In the past I have proposed a theory about this enigmatic mistery. Or perhaps it's just inexistent.
I have said that capture of real life in a 2D medium like the one that happens in film or digital sensor capture inside a camera obscura is somehow analog to capturing real life sounds with a recording medium like a vinyl disc or a usb pen drive.
All recording methods of sound or image recording go through different stages of conversions. Inside these different conversions there's always one that degrades the most the fidelity of the original information. It is compression. In real life, sounds come from myriad of different sources. Once these sounds are emitted, the recording medium puts them all together in a relative minute storage. A piano will sound exactly as piano as long it remains a piano. Its recorded sound will be only an emulation.
In analog sound recording, the bigger the recording medium, the better the fidelity. Technology made these smaller and smaller while keeping about the same degree of fidelity. When digital showed up, we were announced the advent of a sound recording technology that was meant to be 100% faithful and that infinite copies were possible because a one was always a one and a zero was always a zero. As we all know, this never happened. Then mp3 came to scene with its sophisticated compression of redundancies that could be fully restored during playback by decompression. No such thing. Once the original got compressed, the quality got degraded beyond fix.
Well, I believe that image capture either analog or digital has in many ways similar issues.
Let me explain: When I'm capturing a real life scene of a street perspective, what happens is that I'm compressing all that visual information that lies in hundreds of meters into just an inch or four. Most of the original information in real life is likely to be beyond the resolving power of the human eye but this is what constitutes the solid image.

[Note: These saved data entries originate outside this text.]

Estimates, from a fitted model

For each compound: ML-estimated Debye temperature θ_D [K]; ML-estimated Young's modulus [GPa]
Re3Si7: 554, 374
Ta0.98V0.02PdTe5: 159, 46.0
LaFePO0.97F0.03: 362, 131
TiSiRh (Pnma, No. 62): 442, 259
ErRhPb: 210, 101
Ca0.92Eu0.08Be2As2: 397, 108
HoNi5Ge3: 351, 162
Zn2SiTe4: 204, 49.6
Ca5MgSn3: 273, 58
Pm-3m PrRh3O: 273, 159
Na0.24Ag0.36CoO2: 357, 107
Sb3W: 258, 138
SmNiSi: 290, 117
SnB2Ru (Fm-3m, No. 225): 440, 242
Zr2Ti3In3N2: 382, 190
SrGe3Au: 258, 79
Ge0.7Sb0.3: 259, 77
YbB2Ir3: 322, 281
CeRhSb0.97Te0.03: 239, 109
Ge0.68W0.32Sn: 259, 133
BPbAu: 170, 74
NbIn2B2: 371, 196
LaAuGe2: 253, 95
Ba2Mg3Pd: 191, 34.8
AlBO: 846, 267
TaTiVN3: 631, 404
SmOs2Co2P12: 530, 261
LaZnH: 280, 79
LaAg0.024Cu0.376Te2: 213, 68
NdO6RuSr2: 396, 150
Rb0.94Na0.06: 60.2, 2.12
As7Se3 (P21/c, No. 14): 189, 32.4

All this information is lost for good. When reviewing the capture, this information is enlarged leaving empty spaces of information that become solid blacks and washed-out highlights.
The bigger the capture, the less compression there is, permitting little chunks of detail to form the extra dynamic range some people see in bigger formats.
In short, the smaller the format, the more compressed the original information becomes. At more compression, more lost.
Putting super megapixels in very small sensors is analog to using MP3 for music storage.
The other way to see this, is to call it the old fashion way: Tonality.
Tonality is nothing but smooth gradations from shade to shade so subtle that the human eye can't tell. Once a smooth gradation is compressed to a fraction of its original size, the smoothness becomes, well... less smooth.
I know, this is harder to explain than it is to think about it. On the other hand, it is everybody's knowledge. I can't find a better way to explain myself, besides english is not my native language. Enough excuses.
As a last try, I'd like you to think of Selections in Photoshop. We all know the trick that once a selection is done, sometimes little chunks of selections are to be cancelled. By using Modify>Contract, we make the selection a little smaller. But then, using Expand we get the selection back to its original size but those little chunks don't come back.
As we can see, reversing size modification can produce a different outcome. Going back to Mr. Sexton, 4X5 compresses less the original information while keeping those random little chunks of information that constitute detail. Detail in shadows and highlights is called dynamic range. Detail in the shades in between is called tonality.
In absolute terms, dynamic range is latitude, not resolution. So, my analogies don't fully explain the phenomena (for believers). But somehow I believe, that shrinking real life not only diminishes resolution but also diminishes dynamic range by lost of light recollection and compression of the information.
I hope I didn't bore you.
In an article by Richard Sexton he writes: "Anyone who’s compared the tonal scale of 35mm film to 4x5 film can fully appreciate what additional dynamic range can achieve in critical situations."
If the same exact film type were used in both the 35mm and 4x5 cameras, I would expect the dynamic range of the images to be the same.
Does anyone agree with Mr. Sexton's statement; and if so, could you explain why the image taken with the larger 4x5 would capture a greater dynamic range?